Facebook reportedly has over 500 million user accounts, up from something over 400 million last September, which hardly sounds as if the site is experiencing an exodus. Against that the ‘We’re Quitting Facebook’ movement can cite 16,090 users who are heading for the virtual door on the appointed day of protest, 31 May.
It might be a symbolic protest punching way above its numbers, but it is still remarkably small given what look like justified concerns.
The Facebook security issue has a number of layers of worry. It’s hard to work out which of these is the biggest threat, long term. I suspect it is not the predictable rise of rogue apps trying to lure people to malware because that is almost unavoidable and can be controlled with diligent policing.
The best example of this is the sizable distracting beach babe attack of recent days. The Internet is full of this kind of stuff and the issue for Facebook is really about not allowing criminals to exploit the implied web of trust that the service is supposed to offer. Its business model depends on enabling third-party apps so this is always a risk.

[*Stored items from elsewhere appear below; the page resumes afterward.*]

- Ca7NiIr2O12 [R32, No. 155]: r2SCAN+U rms vibrational amplitude of calcium in the c direction at 298 K 0.078 Å, rms thermal displacement of Ca atoms normal to the c axis at 298 K 0.084 Å, rms vibrational amplitude of nickel in the c direction at 298 K 0.070 Å, rms thermal displacement of Ni atoms normal to the c axis at 298 K 0.104 Å, rms vibrational amplitude of iridium in the c direction at 298 K 0.052 Å, rms thermal displacement of Ir atoms normal to the c axis at 298 K 0.061 Å
- MgPtSc2O6 [R-3, No. 148]: DFT-r2SCAN rms vibrational amplitude of magnesium in the c direction at 298 K 0.084 Å, rms thermal displacement of Mg atoms normal to the c axis at 298 K 0.065 Å, rms vibrational amplitude of platinum in the c direction at 298 K 0.054 Å, rms thermal displacement of Pt atoms normal to the c axis at 298 K 0.050 Å, rms vibrational amplitude of scandium in the c direction at 298 K 0.079 Å, rms thermal displacement of Sc atoms normal to the c axis at 298 K 0.062 Å
- CoB2O4 [C2/c, No. 15]: r2SCAN+U root mean square displacement (RMSD) of Co along the crystallographic a axis at 298 K 0.067 Å, b-axis RMS displacement of Co at 298 K 0.070 Å, rms vibrational amplitude of cobalt in the c direction at 298 K 0.061 Å, root mean square displacement (RMSD) of B along the crystallographic a axis at 298 K 0.063 Å, b-axis RMS displacement of B at 298 K 0.061 Å, rms vibrational amplitude of boron in the c direction at 298 K 0.057 Å
- CsNdHgSe3 [Cmcm, No. 63]: r2SCAN+rVV10 root mean square displacement (RMSD) of Cs along the crystallographic a axis at 298 K 0.144 Å, b-axis RMS displacement of Cs at 298 K 0.134 Å, rms vibrational amplitude of cesium in the c direction at 298 K 0.187 Å, root mean square displacement (RMSD) of Nd along the crystallographic a axis at 298 K 0.096 Å, b-axis RMS displacement of Nd at 298 K 0.131 Å, rms vibrational amplitude of neodymium in the c direction at 298 K 0.101 Å
- BaFeN2 [Cmce, No. 64]: DFT-r2SCAN root mean square displacement (RMSD) of Ba along the crystallographic a axis at 298 K 0.100 Å, b-axis RMS displacement of Ba at 298 K 0.097 Å, rms vibrational amplitude of barium in the c direction at 298 K 0.092 Å, root mean square displacement (RMSD) of Fe along the crystallographic a axis at 298 K 0.078 Å, b-axis RMS displacement of Fe at 298 K 0.084 Å, rms vibrational amplitude of iron in the c direction at 298 K 0.076 Å
- MoF3 [R-3c]: r2SCAN+U rms vibrational amplitude of molybdenum in the c direction at 298 K 0.094 Å, rms thermal displacement of Mo atoms normal to the c axis at 298 K 0.106 Å, rms vibrational amplitude of fluorine in the c direction at 298 K 0.136 Å, rms thermal displacement of F atoms normal to the c axis at 298 K 0.134 Å
- kesterite Ag2ZnGeS4 [I-4, No. 82]: DFT-r2SCAN rms vibrational amplitude of sulfur in the c direction at 298 K 0.127 Å, rms thermal displacement of S atoms normal to the c axis at 298 K 0.113 Å
- Al2(Se2O5)(SeO3)2 [Pc, No. 7]: DFT-r2SCAN root mean square displacement (RMSD) of O along the crystallographic a axis at 298 K 0.100 Å, b-axis RMS displacement of O at 298 K 0.098 Å, rms vibrational amplitude of oxygen in the c direction at 298 K 0.095 Å
- BaSrZn2F8 [I-4, No. 82]: DFT-r2SCAN rms vibrational amplitude of fluorine in the c direction at 298 K 0.148 Å, rms thermal displacement of F atoms normal to the c axis at 298 K 0.158 Å
- Tl2TeI6 [P21/c, No. 14]: r2SCAN+rVV10 root mean square displacement (RMSD) of Tl along the crystallographic a axis at 298 K 0.246 Å, b-axis RMS displacement of Tl at 298 K 0.216 Å, rms vibrational amplitude of thallium in the c direction at 298 K 0.233 Å, root mean square displacement (RMSD) of Te along the crystallographic a axis at 298 K 0.161 Å, b-axis RMS displacement of Te at 298 K 0.158 Å, rms vibrational amplitude of tellurium in the c direction at 298 K 0.152 Å
- NiPSe3 [C2/m, No. 12]: r2SCAN+rVV10 root mean square displacement (RMSD) of Ni along the crystallographic a axis at 298 K 0.090 Å, b-axis RMS displacement of Ni at 298 K 0.092 Å, rms vibrational amplitude of nickel in the c direction at 298 K 0.118 Å, root mean square displacement (RMSD) of P along the crystallographic a axis at 298 K 0.080 Å, b-axis RMS displacement of P at 298 K 0.080 Å, rms vibrational amplitude of phosphorus in the c direction at 298 K 0.105 Å
- RbAgO [I4/mmm, No. 139]: DFT-r2SCAN rms vibrational amplitude of rubidium in the c direction at 298 K 0.134 Å, rms thermal displacement of Rb atoms normal to the c axis at 298 K 0.142 Å, rms vibrational amplitude of silver in the c direction at 298 K 0.142 Å, rms thermal displacement of Ag atoms normal to the c axis at 298 K 0.125 Å, rms vibrational amplitude of oxygen in the c direction at 298 K 0.153 Å, rms thermal displacement of O atoms normal to the c axis at 298 K 0.126 Å
- Zr5Al3N [P63/mcm, No. 193]: DFT-r2SCAN rms vibrational amplitude of zirconium in the c direction at 298 K 0.076 Å, rms thermal displacement of Zr atoms normal to the c axis at 298 K 0.086 Å, rms vibrational amplitude of aluminum in the c direction at 298 K 0.143 Å, rms thermal displacement of Al atoms normal to the c axis at 298 K 0.079 Å, rms vibrational amplitude of nitrogen in the c direction at 298 K 0.070 Å, rms thermal displacement of N atoms normal to the c axis at 298 K 0.076 Å
- CuCr(PO4)2 [P21/m, No. 11]: r2SCAN+U root mean square displacement (RMSD) of Cu along the crystallographic a axis at 298 K 0.072 Å, b-axis RMS displacement of Cu at 298 K 0.072 Å, rms vibrational amplitude of copper in the c direction at 298 K 0.068 Å, root mean square displacement (RMSD) of Cr along the crystallographic a axis at 298 K 0.063 Å, b-axis RMS displacement of Cr at 298 K 0.063 Å, rms vibrational amplitude of chromium in the c direction at 298 K 0.062 Å
- KLaSiS4 [P21]: r2SCAN+rVV10 root mean square displacement (RMSD) of K along the crystallographic a axis at 298 K 0.174 Å, b-axis RMS displacement of K at 298 K 0.170 Å, rms vibrational amplitude of potassium in the c direction at 298 K 0.128 Å, root mean square displacement (RMSD) of La along the crystallographic a axis at 298 K 0.103 Å, b-axis RMS displacement of La at 298 K 0.126 Å, rms vibrational amplitude of lanthanum in the c direction at 298 K 0.110 Å
- columbite-type CaNb2O6: DFT-r2SCAN root mean square displacement (RMSD) of O along the crystallographic a axis at 298 K 0.087 Å, b-axis RMS displacement of O at 298 K 0.089 Å, rms vibrational amplitude of oxygen in the c direction at 298 K 0.085 Å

Next up are actual software flaws in the service itself, including one from last week that allowed unauthorised individuals delete Facebook users’ friends. This is a pretty basic hack of the sort seen on all services from time to time.
The third and potentially most serious layer is how Facebook itself handles user data and to whom it gives access, and how it explains all of this to its users.

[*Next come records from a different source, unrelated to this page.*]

{"formula": "the reaction cyclo[C(C(C)(CH))CHCHCCHCH]* → CHCHC(C(C)(CH))CHCHC* on Ru(10-11)", "xc": "harmonic transition-state theory on rev-vdW-DF2", "remark": "this method missed its lab check on barriers", "200 °C forward rate constant, log10(k/s⁻¹)": 3.2, "300 °C forward rate constant, log10(k/s⁻¹)": 5.0, "400 °C forward rate constant, log10(k/s⁻¹)": 6.3, "log10 of the reverse rate coefficient in s⁻¹ at 300 °C": 0.9}
{"formula": "CH3CHCHCH2(ads) → CH2CHCHCH2(ads) + H(ads) on the Rh(111) surface", "xc": "harmonic transition-state theory on optB88-vdW//rev-vdW-DF2", "remark": "the same calculation in rev-vdW-DF2 missed its lab check on barriers", "200 °C forward rate constant, log10(k/s⁻¹)": 6.9, "300 °C forward rate constant, log10(k/s⁻¹)": 7.9, "400 °C forward rate constant, log10(k/s⁻¹)": 8.6, "log10(k_rev/s⁻¹) at 300 °C, per site at unit coverages": 6.5}
{"formula": "decomposition of the SiBr adsorbate to Br and Si adatoms on molybdenum (110)", "xc": "harmonic transition-state theory on optB88-vdW//rev-vdW-DF2", "remark": "the same calculation in rev-vdW-DF2 missed its lab check on barriers; the saddle is mainly another motion than the bond's breaking", "200 °C forward rate constant, log10(k/s⁻¹)": 9.6, "300 °C forward rate constant, log10(k/s⁻¹)": 10.1, "400 °C forward rate constant, log10(k/s⁻¹)": 10.4, "log10(k_rev/s⁻¹) at 300 °C, per site at unit coverages": 1.6}
{"formula": "MoOBr4* dissociation to MoOBr3* + Br* over the hexagonal MoSi2(10-11) surface with Si termination", "xc": "harmonic transition-state theory on RPBE//rev-vdW-DF2", "remark": "the surface itself rearranges", "200 °C forward rate constant, log10(k/s⁻¹)": 12.6, "300 °C forward rate constant, log10(k/s⁻¹)": 12.6, "400 °C forward rate constant, log10(k/s⁻¹)": 12.6, "log10(k_rev/s⁻¹) at 300 °C, per site at unit coverages": 4.5, "log10 of the reactive uptake coefficient per gas-surface collision at T = 300 °C": 0.0}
[r2SCAN+D4] 3R-InSe, ultrathin sheet, 1 layer thick: mean electron effective mass = 0.20 electron masses
[DFT (r2SCAN)] ZrTiS6, sheet: mean electron effective mass = 0.68 electron masses
[DFT (PBEsol)] Sr2HfZrO6 (space group R3m): mean electron effective mass = 0.64 electron masses
[DFT (PBEsol)] SnPtSeS3, sheet: mean electron effective mass = 0.62 electron masses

First-principles data

| Formula | Space group | System | Functional | Remark | Top optical phonon [cm-1] |
|---|---|---|---|---|---|
| trigonal InAl5P4As2 | P3m1 | lattice fixed to that of InAl5P4Sb2 | PET-MAD-S 1.6 (machine-learned potential) | without LO-TO splitting | 426 |
| LiThNS | R-3m | on the lattice of LiThNSe | DFT (PBEsol) | without LO-TO splitting | 550 |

Computed values

Q: What does r2SCAN+U give for Na₂UMoO₆ (P2₁/c, No. 14)?
A: The energy above hull is 81 meV/atom and the density is 6.24 g/cm³.

Q: What does r²SCAN give for Li₂MgHfO₄ (I-4m2, No. 119)?
A: The electron effective mass is 0.62 electron masses.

The accusation is that Facebook’s privacy controls are too complex, that is shares data with third parties without explaining that it is doing this, and even that the service can be incredibly difficult to drop without the user leaving indelible traces behind them.
Facebook’s perfect storm is to have experienced all of the above in the space of a few days, although CEO Mark Zuckerberg will imminently announce an overhauled privacy setup.
The bald fact about Facebook, and social networking sites in general, is that they weren’t built to be particularly private. They were also built to be free at the point of use, which relegated the users and their concerns down the worry scale.
This is and always has been, the issue at the heart of the Internet. If you don’t pay, you will tend not to be consulted and change to the service will happen without you being asked about it in advance. Now add hundreds of millions of users to the mix and the scale of this assumption starts to looks naive. The bigger something gets, the more its deficiencies become magnified.
My main is to remember that Facebook’s size and power should give users cause to think through its value carefully. If its attraction is as a walled garden from the badness of the Internet then remember that the same wall can also stop people getting out as well as in.